Gustave Doré, 1886. 


In a good mood, then, I leave my wife dawdling over the pram in the more sanitary side of town and duck into the supermarket.

Our sage bag of tricks has piled on one and a half lbs in the course of one spare week. Something less by metric alchemy.

I do not find what I am looking for. 

"DOYOUDOSUSHI?" I enquire. Karaoke out a Can. Barry Sheen, after a stroke.

We kick-start the pram and travel in caravan to the park at the top of the road. By the time we get there I could eat a horse. As it is, we prowl around in search of a dry bench and fall upon the sushi. Devouring every shard.

It is all right. 

I do not care for George Osbourne. I do not like him at all. An 18th century engraving of a man divested of powdered wig and rouge. Ankle breeches. Buckled shoe.

Give his coalition seven more months, and there will be a poor house back on every corner. Jacobins swinging in Tyburn.

We take a meandering route back home past vast Georgian houses hugging avenue and circus, a puzzle of lanes. This part of this city I am largely unfamiliar with. An adjunct to its commercial heart. Among the nursing homes and divided lets, an odour of squandered wealth persists, blackmail, sculduddery; under quarried flagstone and vans deploying fibre to the curb; out of rockery and reclaimed wind. 

When Gilmour's charge did dandle, Parliament Street did blush;
Should Lutyens' stone be littled, with swords brought forth be hushed.


We open the door on mail forwarded from our old place.

A solicitor's letter on behalf of the utility company demanding £154 on top of all we fed in to its niggardly prepayment meter in the course of this year past.

This, despite a credit carried over in that last quarter of some £56. Plus a £20 late payment surcharge; £30 court fees; £50 solicitors costs. Oh, and £1.14 statutory interest.


J
ust one more reason we are forever in debt. 


THE FALL: I AM DAMO SUZUKI from "This Nation's Saving Grace" LP (Beggars Banquet) 1985 (UK)

2 comments:

Anonymous said...

Good to see you are starting out the new year with great energy. Amusement and mystery - as often before. Your postings must be read and re-read - deciphering - patterns, clues or pure coincidences, decoded and interpreted or, well, for an ageing non-synchronous mind, quite mind-bending.
Poor old Don Quixote, in the midst of a delirium, not from civilised drinking I suppose, or fighting the demons? Out Demons Out!
Damo Suzuki > Can > Vitamin C > Vitamin e > as from fish > as in sushi > as fall upon the sushi > The Fall > Damo Suzuki > this small circled closed. I remember those times, walks with the pram - the nucleus family at it's purest and best. And Beefheart? Well, Dore could also predict the house were the haunted Captain rehearsed his young Magic Band, using cult like methods of extreme discipline and subordination. Years before that, young only child Don Van Vliet's spoiled behaviour was tolerated by his parents who believed he deserved it, since he obviously was a kid genius. A warning to all us parents! Have a good day - free from pecuniary problems - just filled with love! Still Anonymouse

ib said...

Your comment very nearly felled me with a greatfully received blow, Still Anonymouse. Flattering not just to be be read, but re-red. And subjected to the mill.

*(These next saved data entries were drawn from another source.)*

cubic antiperovskite Sr3AsN | ML-r²SCAN+rVV10 and r²SCAN | strongest infrared line 287 cm-1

crystal & space group & method & ΔE to next CB (same spin) [eV] \\
\hline
Na$_{2}$Sm$_{6}$Mn$_{2}$Ru$_{2}$O$_{17}$ & P2$_{1}$ & ML-r2SCAN+U & 0.01 \\
CrHfTaO6 & P-31c & ML-r2SCAN+U & 0.02 \\
Gd$_{2}$In$_{2}$I$_{3}$Br$_{9}$ & C2 & ML-r2SCAN+rVV10 & 0.03 \\
BaBeCo$_{2}$F$_{8}$ & P-1 & ML-r2SCAN+U & 0.04 \\
NiPS$_{3}$ & C2/m & ML-r2SCAN+rVV10 & 0.03 \\
CaMn$_{3}$BrO$_{6}$ & P6$_{3}$/mmc & ML-r²SCAN & 0.02 \\
YFe$_{2}$SnO$_{6}$ & P1 & ML-r2SCAN+U & 0.29 \\
CoNbF$_{6}$ & R-3 & ML-r2SCAN+U & 0.02 \\
MnTiWO$_{6}$ & P-31c & ML-r2SCAN+U & 0.00 \\
Fr4MnF6 & R-3c & ML-r2SCAN+U & 1.38 \\
Ba(CH$_{3}$)$_{2}$(CrH$_{4}$)$_{2}$ & Pbcn & ML-r2SCAN+rVV10 & 0.01 \\
CaCrMnFeO6 & Pc & ML-r2SCAN+U & 0.01 \\
K$_{4}$IrO$_{4}$ & I4/m & ML-r²SCAN & 0.04 \\
Na2ZnMn2O6 & C2/m & ML-r2SCAN+U & 0.15 \\
RbNpNb2O8 & C2/m & ML-r²SCAN & 0.19 \\
Fe$_{2}$VI$_{6}$ & C2/m & ML-r2SCAN+U+rVV10 & 0.04 \\
K$_{4}$LaCe$_{3}$S$_{8}$ & R-3m & ML-r2SCAN+rVV10 & 0.01 \\
BaFeMoF$_{7}$ & C2 & ML-r2SCAN+U & 0.05 \\
triclinic CaNiP2O7 & P-1 & ML-r2SCAN+U & 0.01 \\
SrScNpO$_{6}$ & Pca2$_{1}$ & ML-r²SCAN & 0.00 \\
monoclinic K3CeBi2S6 & C2/m & ML-r2SCAN+rVV10 & 0.12 \\
Rb2MnF4 & I4/mmm & ML-r2SCAN+U & 1.55 \\
YCrIrO6 & P-31c & ML-r2SCAN+U & 0.01 \\
Fe$_{2}$YO$_{2}$(BO$_{3}$) & Pbam & ML-r2SCAN+U & 0.11 \\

# Neural-network predictions for real and hypothetical materials

an ML model of a learned potential run on amorphous Si50La43Ta7 oxide finished: volumetric mass density = 4.63 g/cm³
an ML model of a learned potential run on a-Bi9Se31S60 finished: volumetric mass density = 3.19 g/cm³
an ML model of a learned potential run on a-Ge22As42Te36 finished: volumetric mass density = 5.06 g/cm³
an ML model of a learned potential run on a-Ge14Se86 finished: volumetric mass density = 4.00 g/cm³
an ML model of a learned potential run on amorphous 93SiO2·7Al2O3 finished: volumetric mass density = 2.22 g/cm³
an ML model of a learned potential run on amorphous 43.9Ta2O5·18.4Sc2O3·13.2Y2O3·24.6TiO2 finished: volumetric mass density = 5.90 g/cm³
an ML model of a learned potential run on a-Ga25Si13Sb21Se25S16 finished: volumetric mass density = 4.34 g/cm³
an ML model of a learned potential run on a-Si0.87Ti0.13O1.042N0.639 finished: volumetric mass density = 2.72 g/cm³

ML-PBEsol gives PdB3 (P-3m1) a room-temperature resistivity of 16.9 uOhm cm. ML-PBEsol+SOC gives Ca6Si3Mo3Rh (P3) a room-temperature resistivity of 107 uOhm cm.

Output of a DFT surrogate for possibly hypothetical materials:

[ML-r2SCAN with HSE06's shift] glassy lanthanum aluminum bismuth oxide (Al/(La+Al+Bi) = 0.31, Bi/(La+Al+Bi) = 0.05) (remark: a learned potential made the glass; this method failed a lab check): predicted Tauc gap = 4.51 eV
[ML-r2SCAN with HSE06's shift] glassy Ge–Se–S (22 at.% Ge, 49 at.% Se and 29 at.% S) (remark: a learned potential made the glass; this method failed a lab check): predicted Tauc gap = 1.97 eV
[ML-r2SCAN with HSE06's shift] amorphous W56Ta44 oxide (remark: a learned potential made the glass; this method failed a lab check): predicted Tauc gap = 4.07 eV
[ML-r2SCAN with HSE06's shift] glassy Hf-Mg-La-O-N (cation ratio Hf:Mg:La = 90:8:2, N/(N+O) = 0.24) (remark: a learned potential made the glass; this method failed a lab check): predicted Tauc gap = 3.85 eV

A fitted model's guesses (not first-principles results)

Crystal  Symmetry  Functional  Remark  Result
Ni3 O14 P2 Te1 Zn3  P321, No. 150  ML-r²SCAN  -  electron eff. mass (ab plane) 0.48 m_0
Al1 F13 Lu1 V3  P-1, No. 2  ML-r2SCAN+U and HSE06  -  ωLO,max 703 cm-1
Ag6 S8 Sn1 W1  Fddd, No. 70  ML-r2SCAN shifted to the HSE06 gap  -  n at 589 nm 3.03
Ba2SrMg9Pb27  Amm2  ML-r²SCAN  -  root-mean-square Fermi velocity 5.96 ×10⁵ m/s
Cd1 Ge1 Li2 O4  Pmn2_1, No. 31  ML-r²SCAN  -  frequency of the uppermost LO branch as q → 0 792 cm-1
Cu1 Mo1 Ru1 Sn1  F-43m, No. 216  ML-r²SCAN  -  imaginary permittivity ε″ at 633 nm 25.9
Br3 Hg6 N1  P1, No. 1  ML-r²SCAN  -  hydrostatic bulk modulus 24 GPa
Au1 Hf1 In2  Cmcm, No. 63  ML-r²SCAN  -  elastic stiffness C33 144 GPa
film of SrNb4O6(001) (P4/mmm) on Au(111) (Fm-3m)  -  ML-r2SCAN+rVV10  -  contact potential difference -2.70 eV
GaAs/InxGa1−xP (x = 0.9375), coherently strained to (110)-oriented GaAs  -  ML-HSE06 + spin-orbit coupling  -  estimated band gap of In0.9375Ga0.0625P 1.45 eV
Cl6 Mn1 Pt1 Sn1  P4_2nm, No. 102  ML-r2SCAN+U and HSE06  -  integrated intensity of the strongest infrared absorption band 480 km/mol
TaRu(101) (P4/mmm) deposited on GaP(111)B (F-43m)  -  ML-r2SCAN+rVV10 with HSE06 band edges  this method failed a lab check  hole injection barrier 0.89 eV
Estimates, from a fitted model

# ML-estimated electron work function [eV]; ML-estimated Debye temperature [K]
SnH₅N₂CCl₃: 5.0 200
TlH5CBr3N2: 4.8 146
CsAs₂H₅O₈: 4.9 246
zirconium monogermanide [Pnma]: 3.9 419
Pr₃As₂: 3.1 232
YRu₅: 4.3 350
La₀.₅Sr₀.₅B₆: 2.6 846
SrCu: 2.7 173
PrHf: 3.1 174
B₆Pt: 5.4 664
TlCu₃Se₃: 4.6 170
P₀.₉₉Sb₀.₀₁: 4.3 304
SnTa₂S₆: 5.1 232
Sc0.2Sr0.8B6 [Pm-3m]: 2.8 821
WAu: 4.8 280
Nb₂GeTe₄: 4.5 210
Predictions of a model fitted to DFT for possibly hypothetical materials:

Task: estimate the ML-r2SCAN+rVV10 with HSE06 band edges result for LaOF (101) covered by hexagonal CdS (10-10), fit 2.
Answer: valence offset (film less substrate) 1.10 eV

Task: estimate the ML-r2SCAN result for NaO4VZn (Cmcm).
Answer: static permittivity 10.3

Task: estimate the ML model of the study of a defect (r2SCAN+rVV10, against HSE06's band edges) result for hydrogen in an interstitial position in GaIn7P8 (F-43m) (remark: further charges may be stable).
Answer: defect's formation energy in mid-gap, under the growth that favours it 1.53 eV

Task: estimate the ML-HSE06 result for CsF3Zn (P6_3/mmc).
Answer: estimated band gap 7.03 eV

Q: What does ML-r2SCAN+rVV10 give for Fm-3m BaS(100) on Ia-3 Gd2O3(110) (remark: this method failed a lab check)?
A: The work of separation is 0.76 J/m².

Q: What does ML-r2SCAN with HSE06 band edges give for a silicon-for-phosphorus substitution in P3Ru (P-1) (Δμ at the growth limit of lowest defect ΔHf) (remark: further charges may be stable)?
A: The formation energy with Fermi level in mid gap is 0.54 eV.

Task: estimate the ML-HSE06, on the structure from r2SCAN+U result for GaO3Zn (R-3).
Answer: electronic permittivity 4.24

Task: estimate the ML-r2SCAN+U result for Sr2FeO4 (P21/c) (at 300 K).
Answer: isotopically pure lattice thermal conductivity 1.68 W/(m K)

Task: estimate the ML-HSE06 on a learned potential's paths result for fluorine vacancy migration in FKS2Th (P2_1/m) (ion charge: -1, path: the easiest).
Answer: migration barrier 0.89 eV

Q: What does ML-r2SCAN+rVV10 with HSE06 band edges give for Sb(0001) on Zr-ended SrZrO3(101) (orthorhombic perovskite structure)?
A: The electron barrier is 2.84 eV.

Task: estimate the ML-r2SCAN result for MgRh on 3C-SiC(001).
Answer: interface energy 1.12 J/m²

Task: estimate the ML-r2SCAN+U result for F2Mn2NbO6Ta (P-1) (300 K).
Answer: isotopically pure lattice thermal conductivity 2.78 W/(m K)

Task: estimate the ML-r2SCAN result for CdFeHoO4 (Imma).
Answer: mean electron mass 6.1 electron masses

Task: estimate the ML-r2SCAN result for the NOPa(001) surface (Pnma).
Answer: ionization potential 5.41 eV

Q: What does ML-r2SCAN with HSE06 band edges give for O vacancy in Bi2OS2 (C2/m) (in the growth that favours it most) (remark: further charges may be stable)?
A: The formation energy with Fermi level in mid gap is 0.14 eV.

Task: estimate the ML-r2SCAN result for C3Mo2N2Ti3 (P6_3/mmc).
Answer: resistivity at 300 K 67 μΩ cm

# Properties predicted by machine learning for real and hypothetical materials

Ti2AlFeSnGeO12 in P2_1/m, no. 11 by ML-r²SCAN+U → hole effective mass 3 m₀
Ni15VSi8O32 in Cm, (20-1) surface, from the bulk band edges by ML-r²SCAN+U → VBM depth below vacuum 4.8 eV
Sr3SnP3 in P2_1/c, no. 14 by ML-r²SCAN and r²SCAN+rVV10 → optical permittivity ε_opt 8
Pb2ZrSe4 in Pbam, no. 55 by ML-r²SCAN+rVV10 (remark: without LO-TO splitting) → highest optical phonon frequency at Γ 217 cm⁻¹
LiBa2AlS4(001) surface in P2_1/m, no. 11 by ML-r²SCAN+rVV10 → specific surface energy 0.6 J/m^2
monolayer h-BN on AuIn2(111) by ML-r²SCAN+rVV10 → unrelaxed separation energy per unit area 0.3 J/m^2
cobalt hydroxide (Co(OH)2) in C2/m, no. 12 by ML-r²SCAN+U → shear elastic modulus 33 GPa
Nd2TeO6 in P321, no. 150 by ML-DFT (r2SCAN) → electron effective mass 0.7 m₀
SrSi on AlGaN2(000-1) by ML-DFT (r2SCAN) → interface energy per unit area 1.0 J/m^2
ZnMn(SO4)2 in R-3, (0001) surface, from the bulk band edges by ML-hybrid DFT (HSE06) → VBM depth below vacuum 7.6 eV
aluminum (Al), dilute V solute by ML-DFT (r2SCAN) → ΔH_sol (elemental solute reference) -0.7 eV
NaSrSb in P6_3/mmc, no. 194, T = 300 K by ML-DFT (r2SCAN) → monoisotopic lattice thermal conductivity 1.7 W m-1 K-1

{"formula": "Cu1 Ni1 O4 Ti1", "sg": "Imma, no. 74", "xc": "ML-r²SCAN+U", "gap slope with pressure [meV/GPa]": -7}
{"formula": "GdPuO4", "sg": "Pc", "case": "at 300 K", "xc": "ML-r2SCAN meta-GGA", "isochoric heat capacity [MJ/(m³ K)]": 2.58}
{"formula": "Ca1 Ge4 Pt15", "sg": "P4/mmm, no. 123", "xc": "ML-r2SCAN meta-GGA", "interband ε2 (1.5 eV)": 32.7}
{"formula": "ordered Sr2ZrSn0.5Ge0.5O6", "sg": "P2_1, no. 4", "xc": "ML-r2SCAN meta-GGA", "distance to the next valence band [eV]": 0.003}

Predictions of a model fitted to DFT:

With ML-r2SCAN with HSE06 band edges, we obtain for the zinc oxide (000-1)/TiZn<sub>3</sub> interface (remark: this method failed a lab check) a Schottky barrier height for electrons of 0.25 eV.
{"formula": "TiSb2 on SiGe(001)", "xc": "ML-DFT-r2SCAN", "γ_int [J/m2]": 1.00}
{"formula": "Ca₅Si₃/CdSe(0001) stack", "xc": "ML-DFT-r2SCAN", "γ_int [J/m2]": -1.97}
{"formula": "V on GaN(10-10)", "xc": "ML-DFT-r2SCAN", "γ_int [J/m2]": 0.31}
{"formula": "MgIn on diamond(001)", "xc": "ML-DFT-r2SCAN", "γ_int [J/m2]": 3.91}
{"formula": "ZrAg/AlN(10-10) stack", "xc": "ML-DFT-r2SCAN", "γ_int [J/m2]": 1.64}
{"formula": "Ti3Pt5 on GaN(10-10)", "xc": "ML-DFT-r2SCAN", "γ_int [J/m2]": 1.07}
{"formula": "Mo2C on AlSb(001)", "xc": "ML-DFT-r2SCAN", "γ_int [J/m2]": 1.49}
{"formula": "Ta₂AlC/InAlP₂(110) stack", "xc": "ML-DFT-r2SCAN", "γ_int [J/m2]": 0.69}
{"formula": "Hf₂Ga/c-BN(001) stack", "xc": "ML-DFT-r2SCAN", "γ_int [J/m2]": 2.48}
{"formula": "NiSi₂/SiGe(100) stack", "xc": "ML-DFT-r2SCAN", "γ_int [J/m2]": 0.78}
{"formula": "ZrGa2 on AlAs(110)", "xc": "ML-DFT-r2SCAN", "γ_int [J/m2]": 0.94}
{"formula": "YH₂/AlGaN₂(10-10) stack", "xc": "ML-DFT-r2SCAN", "γ_int [J/m2]": 0.52}
{"formula": "ErAu/Si(111) stack", "xc": "ML-DFT-r2SCAN", "γ_int [J/m2]": 0.35}
{"formula": "YIr/Ga₂AsP(110) stack", "xc": "ML-DFT-r2SCAN", "γ_int [J/m2]": -0.25}
{"formula": "PdCu on 4H-SiC(0001)", "xc": "ML-DFT-r2SCAN", "γ_int [J/m2]": 0.86}
{"formula": "CuGa₂/ZnSe(001) stack", "xc": "ML-DFT-r2SCAN", "γ_int [J/m2]": 0.60}
{"formula": "ZrRu/c-BN(001) stack", "xc": "ML-DFT-r2SCAN", "γ_int [J/m2]": 3.19}
{"formula": "Ta₂Ni/Si(110) stack", "xc": "ML-DFT-r2SCAN", "γ_int [J/m2]": 0.21}
{"formula": "ScIr₂/Si(100) stack, with Ge segregation", "xc": "ML-DFT-r2SCAN", "γ_int [J/m2]": -0.21}
{"formula": "Zr₅Si₃/BP(001) stack", "xc": "ML-DFT-r2SCAN", "γ_int [J/m2]": 0.95}
{"formula": "Gd/Cd₂SeTe(001) stack", "xc": "ML-DFT-r2SCAN", "γ_int [J/m2]": -2.87}
{"formula": "PdSi/AlGaSb₂(110) stack", "xc": "ML-DFT-r2SCAN", "γ_int [J/m2]": 0.42}
{"formula": "Mo5Si3 on ZnO(000-1)", "xc": "ML-DFT-r2SCAN", "γ_int [J/m2]": 0.66}
{"formula": "IrSi/Ge(111) stack", "xc": "ML-DFT-r2SCAN", "γ_int [J/m2]": 0.99}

Formula & Method & Remark & ΔV$_{T}$ [V] \\
\hline
amorphous SiO$_{2}$/HfO$_{2}$ gate stack with 50% Ho–50% Tl oxide dipole layer & ML-DFT-r2SCAN & a learned potential made the glass; this method failed a lab check; the HfO2 is largely crystalline & -0.78 \\
amorphous SiO$_{2}$/HfO$_{2}$ gate stack with 75% Yb–25% Sn oxide dipole layer & ML-DFT-r2SCAN & a learned potential made the glass; this method failed a lab check; the HfO2 is largely crystalline & -0.20 \\
amorphous SiO2/HfO2 with an oxide layer of 75% Nd and 25% Al & ML-DFT-r2SCAN & a learned potential made the glass; this method failed a lab check; the HfO2 is largely crystalline & -0.46 \\
amorphous SiO2/HfO2 with an oxide layer of 75% Ga and 25% Pr & ML-DFT-r2SCAN & a learned potential made the glass; this method failed a lab check; the HfO2 is largely crystalline & -0.14 \\
GaO_x-inserted amorphous SiO$_{2}$/HfO$_{2}$ at a cation dose of 10.9×10¹⁴ cm⁻² & ML-DFT-r2SCAN & a learned potential made the glass; this method failed a lab check; the HfO2 is largely crystalline & 0.13 \\
amorphous SiO2/HfO2 with an oxide layer of 50% Sn and 50% Zr & ML-DFT-r2SCAN & a learned potential made the glass; this method failed a lab check; the HfO2 is largely crystalline & -0.10 \\
amorphous SiO$_{2}$/HfO$_{2}$ gate stack with 50% B–50% W oxide dipole layer & ML-DFT-r2SCAN & a learned potential made the glass; this method failed a lab check; the HfO2 is largely crystalline & -0.21 \\
amorphous SiO$_{2}$/HfO$_{2}$ gate stack with 75% Ba–25% Th oxide dipole layer & ML-DFT-r2SCAN & a learned potential made the glass; this method failed a lab check; the HfO2 is largely crystalline & -1.15 \\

Task: estimate the ML-r2SCAN shifted to the HSE06 gap result for O8TaTi2Y (C2/m, #12).
Answer: direct absorption onset at α = 1 μm⁻¹ 4.34 eV

Q: What does ML-r2SCAN+U shifted to the HSE06 gap give for FeLiO3Y (P1, #1)?
A: The ideal solar cell efficiency for a 0.5 μm thick absorber with direct absorption only is 2.1 %.

Q: What does ML-r2SCAN give for C4O2N10 (P21/c)?
A: The sum of IR intensities is 3021 km/mol.

Q: What does ML-r2SCAN give for CrGa2Hf (Pmma, #51)?
A: The magnetic polarization J is 0.003 T.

Estimates, from a fitted model

Columns: ML-estimated elastic stiffness c_11 [GPa]; ML-estimated formation enthalpy [eV/atom]; ML-estimated bulk modulus [gigapascals]
Re0.26W0.74B2 = 603 -0.37 350
MnSi2 [#139] = 327 -0.24 150
Al3In4As7 = 103 -0.42 67
Mn0.8Zn3.2 = 132 -0.08 80
Sr2TmHf2PO10 = 213 -3.56 130
Mg0.97Co0.03Al2O4 [#82] = 275 -3.38 200
Sr3Al2Si2.9Ge0.1O12 = 276 -3.42 160
CsFe5S8 = 56 -0.68 33
Ne0.4Cd0.6 = 62 -0.27 34
AsAlCu2 [#225] = 136 -0.20 100
LaRu4In12 = 153 -0.26 90
CoIr2 = 485 0.02 300
P3Au2N7 = 130 0.01 62
Co0.78Mn0.22 [#225] = 199 -0.10 160
HoCo2Si2C [#139] = 286 -0.58 170
NaCaF3 = 118 -3.72 57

Compound; Theory; Remark; Work of separation [J/m^2]
I222 Ag2BaSnSe4(100) with a Fm-3m LiBr(100) overlayer; ML-r2SCAN+rVV10; this method failed a lab check; 0.21
FeONi2 (2L); ML-r2SCAN+rVV10; this method failed a lab check; 0.447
# Values estimated by a neural network for materials that may not exist

[ML-DFT-PBEsol] Nb8 Ta1 in I4/mmm: bulk modulus K = 187 GPa
[ML-r²SCAN+rVV10] Au5 O8 in C2/m: bulk modulus K = 84 GPa
[ML-DFT-PBEsol] Ca2 La1 Mo2 Nb3 Zn1 in Cm: bulk modulus K = 68 GPa
[ML-DFT (r2SCAN)] Be4Ga4S6O21 in C2/c: bulk modulus K = 65 GPa
[ML-DFT (r2SCAN)] Au6 Mg5 Pd1 in Immm: bulk modulus K = 103 GPa
[ML-DFT (r2SCAN)] Ca2 P3 Pa1 in C2/m: bulk modulus K = 72 GPa
[ML-DFT (r2SCAN)] Ba2 Cu21 Mg14 Ni8 in R3m: bulk modulus K = 79 GPa
[ML-r²SCAN+rVV10] Pa2 Ra1 S5 in I4/mcm: bulk modulus K = 74 GPa
[ML-DFT (r2SCAN)] Au1 Ir2 in P-3m1: bulk modulus K = 277 GPa
[ML-DFT (r2SCAN)] Ga1 O2 Pd1 in P63/mmc: bulk modulus K = 195 GPa
[ML-r²SCAN+rVV10] As4 H4 S6 in P-1: bulk modulus K = 11.6 GPa
[ML-r²SCAN+rVV10] La6P5S in C2/m: bulk modulus K = 79 GPa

Machine-learning estimates for real and hypothetical materials (not calculations)

* tetragonal Ag$_9$Ga$_4$BaSb in #119: ML-r2SCAN plasma energy 3.88 eV
* rhombohedral Sn$_3$Y$_8$AsTe$_3$ in #166: ML-r²SCAN+rVV10 plasma energy 2.17 eV
* LiSr4CeCd4P7 in P-1, neutral Cd vacancy, Cd-rich: ML-r²SCAN+rVV10 defect formation enthalpy ΔH$_f$ 2.01 eV
* Y2ScMn6ZnCo3Si2 in Immm: ML-r2SCAN elastic shear modulus 64 GPa
* orthorhombic LiLaSrS$_3$(0 0 1) in #63, from the bulk band edges: ML-r2SCAN ionisation energy 5.44 eV
* hexagonal Rh$_6$MoNb in #187: ML-r2SCAN plasma energy 4.86 eV
* monoclinic GaLiSiAs$_2$Te in #9: ML-r²SCAN+rVV10, without spin-orbit coupling, over all directions conduction-band effective mass 0.40 m0
* CsKWCl2F4 in C2/m: ML-r²SCAN+U estimated band gap 2.46 eV
* tetragonal TiAl$_3$(112) on cubic Si(110): ML-r²SCAN+rVV10 with HSE06 band edges (remark: this method failed a lab check) electron barrier height 0.51 eV
* Al$_3$Be in contact with amorphous HfO$_2$: ML-r2SCAN (remark: a learned potential made the glass) work of separation W$_{sep}$ without relaxation 2.31 J/m2
* trigonal AlCu$_2$La$_3$(01$\bar{1}$3) in #164: ML-r²SCAN+rVV10 vacuum work function 3.00 eV
* TiPt12In3 in Im-3m: ML-r2SCAN elastic shear modulus 78 GPa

Coincidences abound. It's sometimes healthier to let the demons do their stuff without resorting to gymnastics, maybe. But equally good to find somebody ball spotting from the bleachers.

The Captain's parents may have much to answer for. Spare the rod and spoil the ever expanding head. Well. I fluctuate constantly between a skewed sense of egalitarianism and the rabid totalitarian always lurking just beneath the skin. Potholes in front of my feet from where the lightning corrects.

A fear of stripes.

Better to stay drunk, than wrestle like Don Quixote with the absurdity of it all.